Salem, Ore. – Following the Trump administration’s announcement that a national monument covering approximately 100,000 acres of federal land in southern Oregon and northern California is up for review, Democrat Senators Ron Wyden and Jeff Merkley are pushing back.
The two Oregon politicians wrote a letter to Interior Secretary Ryan Zinke where they point out what they call “extensive local support” and the “intensive public process” that led up to the Obama administration’s expansion of the Cascade-Siskiyou National Monument.
On April 26, 2017, President Donald Trump ordered the Interior Department to review monuments to determine whether they meet several requirements, including whether the lands are “appropriately classified under the Act as ‘historic landmarks, historic and prehistoric structures, [or] other objects of historic or scientific interest.”

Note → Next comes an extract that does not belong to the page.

Estimates from a network trained on simulations for possibly hypothetical materials:

We ran ML-r2SCAN+rVV10 on MgCl2(0001) on top of WTe2(001) (remark: this method failed a lab check) and found that its work of separation is 0.2 J/m². We ran ML-r2SCAN+rVV10 on Ge4As2Te7(0001) on top of SrZn2As2(0001) (remark: this method failed a lab check) and found that its work of separation is 0.5 J/m². When YAlO3(110) on top of Mg(0001) is calculated with ML-r2SCAN+rVV10 (remark: this method failed a lab check), the work of separation is 1.2 J/m². When CsCl(110) on top of HfS2(0001) is calculated with ML-r2SCAN+rVV10 (remark: this method failed a lab check), the work of separation is 0.2 J/m². When MnPt(101) on top of Ba2NF(10-14) is calculated with ML-r2SCAN+rVV10 (remark: this method failed a lab check), the work of separation is 1.5 J/m². When TiSi(210) on top of cubic La2O3(110) is calculated with ML-r2SCAN+rVV10 (remark: this method failed a lab check), the work of separation is 1.3 J/m². We ran ML-r2SCAN+rVV10 on GaSb(100) on top of FeCo(110) (remark: this method failed a lab check) and found that its work of separation is 2.4 J/m². We ran ML-r2SCAN+rVV10 on CaTi2O4(001) on top of TiW(110) [bcc (110)] (remark: this method failed a lab check) and found that its work of separation is 2.7 J/m². When C2/m As2Te3(001) on I-4 Cu2ZnSnS4(001), fit 3 is calculated with ML-r2SCAN+rVV10 (remark: this method failed a lab check), the work of separation is 0.6 J/m². We ran ML-r2SCAN+rVV10 on ZrRh3(111) on top of BaO(100) (remark: this method failed a lab check) and found that its work of separation is 1.3 J/m². We ran ML-r2SCAN+rVV10 on Pt2Si3(10-10) on top of cubic CuI(100) (remark: this method failed a lab check) and found that its work of separation is 0.9 J/m². We ran ML-r2SCAN+rVV10 on CuInS2(101) on top of Sr3GaN3(0001) (remark: this method failed a lab check) and found that its work of separation is 1.1 J/m². When Fm-3m Mg2Ge(111) on Fm-3m HfO2(111) is calculated with ML-r2SCAN+rVV10 (remark: this method failed a lab check), the work of separation is 0.7 J/m². When Pm-3n V3Sn(100) on C2/c Lu2SiO5(20-1), fit 2 is calculated with ML-r2SCAN+rVV10 (remark: this method failed a lab check), the work of separation is 1.7 J/m². We ran ML-r2SCAN+rVV10 on ZnSe(110) on top of BAs(110) (remark: this method failed a lab check) and found that its work of separation is 0.8 J/m². When Fm-3m LaSb(100) on I4/mmm Sr4As2O(001) is calculated with ML-r2SCAN+rVV10 (remark: this method failed a lab check), the work of separation is 0.8 J/m². When NaF(100) on top of Ge(110) is calculated with ML-r2SCAN+rVV10 (remark: this method failed a lab check), the work of separation is 0.2 J/m². When BeSiN2(010) on top of InGaZnO4(11-20) is calculated with ML-r2SCAN+rVV10 (remark: this method failed a lab check), the work of separation is 1.9 J/m². We ran ML-r2SCAN+rVV10 on GaPO4(0001) on top of Cu3TaSe4(110) (remark: this method failed a lab check) and found that its work of separation is 1.0 J/m². We ran ML-r2SCAN+rVV10 on Fm-3m BaO(100) on Pnnm FeAs2(010) (remark: this method failed a lab check) and found that its work of separation is 0.5 J/m². When Si3Ge(112) [diamond structure (110)] on top of Cu3TaTe4(110) is calculated with ML-r2SCAN+rVV10 (remark: this method failed a lab check), the work of separation is 1.0 J/m². We ran ML-r2SCAN+rVV10 on MoP2(010) on top of Ru(0001) (remark: this method failed a lab check) and found that its work of separation is 3.3 J/m². When La2Si2O7(001) on top of InTaO4(010) is calculated with ML-r2SCAN+rVV10 (remark: this method failed a lab check), the work of separation is 1.3 J/m². We ran ML-r2SCAN+rVV10 on Mg3NF3(100) on top of InGaSb2(100) [zincblende (110)] (remark: this method failed a lab check) and found that its work of separation is 0.4 J/m². When InGaO3(10-12) on top of La2Si2O7(001) is calculated with ML-r2SCAN+rVV10 (remark: this method failed a lab check), the work of separation is 1.6 J/m². We ran ML-r2SCAN+rVV10 on SiO2(100) (P41212) on top of CaPdF6(01-12) (remark: this method failed a lab check) and found that its work of separation is 2.0 J/m². When Pm-3m MgAg(100) on Pmmn Cu3Al(021) is calculated with ML-r2SCAN+rVV10 (remark: this method failed a lab check), the work of separation is 2.3 J/m². We ran ML-r2SCAN+rVV10 on hexagonal C(0001) on top of HfW2(100) (remark: this method failed a lab check) and found that its work of separation is 1.6 J/m². When Pnma NiGe(011) on Pm-3m ScRh3(100) is calculated with ML-r2SCAN+rVV10 (remark: this method failed a lab check), the work of separation is 3.8 J/m². When BaAu2P4(001) on top of ThSe(100) is calculated with ML-r2SCAN+rVV10 (remark: this method failed a lab check), the work of separation is 1.7 J/m². When Al(100) on top of NiTiO3(0001) is calculated with ML-r2SCAN+rVV10 (remark: this method failed a lab check), the work of separation is 1.6 J/m². When ZnSe2(100) on top of BeS(110) is calculated with ML-r2SCAN+rVV10 (remark: this method failed a lab check), the work of separation is 0.3 J/m².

ML-DFT (r2SCAN) gives KRbGe4O9(12-30) (P63) a VBM depth below vacuum of 5.70 eV. ML-r²SCAN with hybrid band edges gives Ga2AsSb covered by La0.9Ca0.1O1.45 (remark: a learned potential made the glass; this method failed a lab check) a conduction band offset (insulator relative to the semiconductor) of 2.42 eV. ML-r²SCAN+rVV10 with HSE06 band edges gives Fe(110) on LiTaO3(11−20) (lithium niobate structure) an electron barrier height of 1.28 eV. ML-r²SCAN+rVV10 predicts that a-In0.82Al0.18O1.39N0.073 (remark: a learned potential made the glass) has a tensile modulus of 112 GPa. ML-r²SCAN+rVV10 predicts that the (0001) surface of Rb2In4O7 (P-31m) has a surface energy γ of 0.83 J m⁻². ML-DFT (r2SCAN) gives the (11-26) surface of Ba3IrO6 (R-3) (from the bulk band edges) a VBM depth below vacuum of 3.74 eV. ML-DFT (r2SCAN) predicts that LiBa2ReN4(10-1) (P21/m) has a surface energy γ of 0.62 J m⁻². ML-DFT (r2SCAN) predicts that KBaGdWO6 (F-43m) has a shear modulus of elasticity of 75 GPa. ML-DFT (r2SCAN) predicts that NbPt2(001) (Immm) has a WF of 5.26 eV. ML-HSE06 with spin–orbit coupling predicts that the interface of Al0.6875Ga0.3125As0.75P0.25 with GaAsSb (Sb content 25%) grown on InP(110) (remark: this method failed a lab check) has an E_v(first layer) - E_v(second layer) of -0.60 eV. ML-r²SCAN+rVV10 predicts that BaAgAsS4 (P63cm) (remark: without LO-TO splitting) has a highest phonon wavenumber at q = 0 (without LO–TO splitting) of 433 cm-1. ML-r²SCAN on a learned potential's paths predicts that Bi(i) diffusion in ScBiPO6 (R-3) (ion charge: 1, path: the easiest) has a migration energy ΔE_m of 1.01 eV. ML-r²SCAN+rVV10 gives tetragonal TaO2(100) on top of orthorhombic TiGe2(010) (remark: this method failed a lab check) an interfacial work of separation of 1.32 J m⁻². ML-r²SCAN+rVV10 gives WSe2 monolayer in contact with ZrN(100) a work of adhesion W_adh for rigid separation of 0.96 J m⁻². ML-DFT (r2SCAN) gives the (211) surface of Sn3SiSe4 (I-42m) a surface energy γ of 0.15 J m⁻². ML-r²SCAN+rVV10 predicts that rhombohedral RbErS2(0001) on top of rhombohedral InSe(0001) (remark: this method failed a lab check) has an interfacial work of separation of 0.22 J m⁻². ML-DFT (r2SCAN) gives GaNbO2 (P21/m) (remark: without LO-TO splitting) a highest phonon wavenumber at q = 0 (without LO–TO splitting) of 668 cm-1. ML-r²SCAN+rVV10 predicts that SnS monolayer in contact with In(001) has a work of adhesion W_adh for rigid separation of 0.47 J m⁻². ML-r²SCAN+rVV10 predicts that As2S (P21) has a m_h of 0.83 mₑ. ML-hybrid DFT (HSE06) predicts that amorphous 35.9Al2O3–43.8GeO2–16.4Ta2O5–3.9Y2O3 (mol%) (remark: a learned potential made the glass) has an estimated energy gap including band tails of 5.00 eV. ML-DFT (r2SCAN) gives Zr3BeO(130) (Cmcm) a surface energy γ of 1.79 J m⁻². ML-r²SCAN with HSE06 band edges gives Ti3Sb in contact with AlGaN2(000-1) (remark: this method failed a lab check) an electron barrier height of 1.13 eV. ML-DFT (r2SCAN) predicts that Na2Zn3SiP4 (C222) has a m_h of 0.59 mₑ. ML-DFT (r2SCAN) predicts that TaY4N5(010) (Immm) has a r²SCAN ΔE_ads(F) of -2.85 eV. ML-DFT (r2SCAN) predicts that CaTe4Ga (P-6m2) has a bulk elastic modulus of 31.1 GPa. ML-DFT (r2SCAN) predicts that LaNi4Si2 (P42/mnm) has a bulk elastic modulus of 153 GPa. an ML model of the study of a defect (r²SCAN, against HSE06's band edges) predicts that Lu on Si's site in Mg2SiO4 (Pnma) (remark: further charges may be stable) has a mid-gap defect formation energy in the most favourable chemical-potential limit of 2.20 eV. ML-r²SCAN+rVV10 predicts that Sr4AsSbCl2 (P21/c) has a m_h of 1.15 mₑ. ML-r²SCAN+rVV10 gives trigonal Ta2C(0001) on top of orthorhombic PbZrO3(011) (remark: this method failed a lab check) an interfacial work of separation of 2.47 J m⁻². ML-r²SCAN+rVV10 with HSE06 band edges gives F-43m AgI(100) on P63/m Si3N4(11-20), fit 3 an E_v(film) - E_v(substrate) of 1.35 eV. ML-DFT (r2SCAN) gives Li2BeGeS4(101) (C2221) a VBM depth below vacuum of 6.17 eV. ML-r²SCAN+rVV10 gives palmierite-type Ba3V2O8(0001) on top of tetragonal TiAl3(001) (remark: this method failed a lab check) an interfacial work of separation of 0.96 J m⁻².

The order also identifies monuments that may have been created without adequate local public input.
Senators Wyden and Merkley wrote in a letter to Secretary Zinke that there was “extensive public input process that led to meaningful changes in response to concerns raised” in regards to the most recent monument expansion.
The senators outlined a process that included public meetings and a written comment period where they say they received a total of 5,488 comments, with only 1,175 of those received opposed to the Obama administration’s expansion.
In addition to the comment period, the senators said meetings were held in the communities of Ashland, Klamath Falls, Medford and Yreka.
They said the support was “evenly divided between support for and opposition to the expansion” at all meetings except the one in Ashland, where 83 citizens testified in favor and 36 in opposition.
The two senators ended their letter with the following paragraph:
“We hope that you will consider the diverse public support and the public input process that led to expanding the Cascade-Siskiyou National Monument as you review national monument designations. We also request that you consult with members of the Oregon Congressional delegation, the State of Oregon and federally recognized local tribes before making any decisions about the Cascade-Siskiyou National Monument.”